Description dmichaud 2004-11-10 15:25:07 UTC
From Bugzilla Helper:
User-Agent: Mozilla/5.0 (X11; U; Linux i686; en-US; rv:1.7.1)
Gecko/20040811

Description of problem:
I have a locally attached parallel-IDE disk with write-caching
disabled,  formatted with ext3.

When performing sustained serial disk write operations, I see severe
UI freezes after a short initial delay even when no other applications
are running.
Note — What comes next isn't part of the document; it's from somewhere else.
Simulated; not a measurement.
{"formula": "CdAsO2F", "space_group": "P2_1/m", "property": "spin–orbit splittings at the band edges", "method": {"name": "r²SCAN with spin–orbit coupling", "program": "dft", "known_error": "In our tests on 11 semiconductors with no atom heavier than tellurium, r²SCAN's split-off energies were typically 5% under the measured ones (in Carrier and Wei, arXiv:cond-mat/0403409), while its gaps are usually too narrow, and its spin splittings have had only one test against measurement (Sakano et al., arXiv:1205.3005)."}, "notes": ["The bands, and so the gap, were made self-consistent with spin–orbit coupling, with no atom moved.", "The crystal has an inversion, which with time reversal keeps every level twofold, so no band's spins are split.", "Coordinates of k are in the reciprocal axes of the conventional cell.", "The remaining notes are on the crystal's structure and ground state.", "The gap in r²SCAN is typically 20 to 30% too narrow, by our tests."], "values": {"r²SCAN_gap_without_the_coupling_eV": 2.66, "r²SCAN_gap_with_the_coupling_eV": 2.66, "valence_top_at": "Γ", "conduction_bottom_at": "zone-boundary point k = (0, 0, 0.5)", "valence_spin_splitting_meV": 0, "valence_spin_splitting_coefficient_α_eV_Å": 0, "conduction_spin_splitting_meV": 0, "conduction_spin_splitting_coefficient_α_eV_Å": 0}, "structure": {"cell": {"a": 5.581, "b": 3.874, "c": 7.049, "beta": 105.86}, "sites": [["Cd", "2e", 0.2201, 0.25, 0.4485], ["As", "2e", 0.1703, 0.25, 0.9221], ["O", "2e", 0.9355, 0.25, 0.064], ["O", "2e", 0.9921, 0.25, 0.6726], ["F", "2e", 0.5695, 0.25, 0.3688]], "relaxed_in": "r²SCAN", "starting_structure": "a calculated one from the Alexandria database"}, "ground_state": {"method": "r²SCAN", "program": "dft", "energy_above_hull_meV_per_atom": 57, "magnetic_order": "none"}, "notes_on_the_results": {"notes": ["Without the coupling, neither edge is a threefold level that lies clear of the other bands, so no split-off energy is given."]}, "run_times": {"this_property": ["r²SCAN+SOC single point with band energies (10 atoms, 60 k-points, with a search for the band edges over many further k-points): 6 s on 16 vCPUs (Intel Xeon)."]}}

The system appears to become completely unresponsible for
10+ seconds at a time, every 3-5 seconds, for the duration of the
write operations.

HARDWARE:

Dell Precision 530 (Dual Xeon 2.0Ghz, 1GB ram, 7200RPM Seagate
Barracuda ATA-IV drive)

OS:
Redhat enterprise 3.0, update 3

DRIVE CONFIG:
hdparm /dev/hda
Configuration:
/dev/hda:
 multcount    = 16 (on)
 IO_support   =  3 (32-bit w/sync)
 unmaskirq    =  1 (on)
 using_dma    =  1 (on)
 keepsettings =  0 (off)
 readonly     =  0 (off)
 readahead    =  8 (on)
 geometry     = 9729/255/63, sectors = 156301488, start = 0

Write caching is DISABLED with hdparm -W 0 /dev/hda

Version-Release number of selected component (if applicable):
kernel-2.4.21-20smp

How reproducible:
Always

Steps to Reproduce:
1.Boot into X
2.launch a gnome-terminal, run "vmstat 1"
3. Disabled write caching on IDE drives (hdparm -W 0 /dev/hda) if it's
not already.
4.launch another gnome-terminal, run "dd if=/dev/zero of=/tmp/testfile
bs=1024 count=2000000" on an ext3 filesystem

    

Actual Results:  After 10-20 seconds the vmstat display begins
stuttering, showing vastly irregular I/O, the UI freezes for 10+
seconds at a time constantly, clock stops, mouse refuses to move,
nothing updates, disk lights are locked solid.

Expected Results:  This behavior appears at first glance to be
specific to the redhat enterprise kernel. 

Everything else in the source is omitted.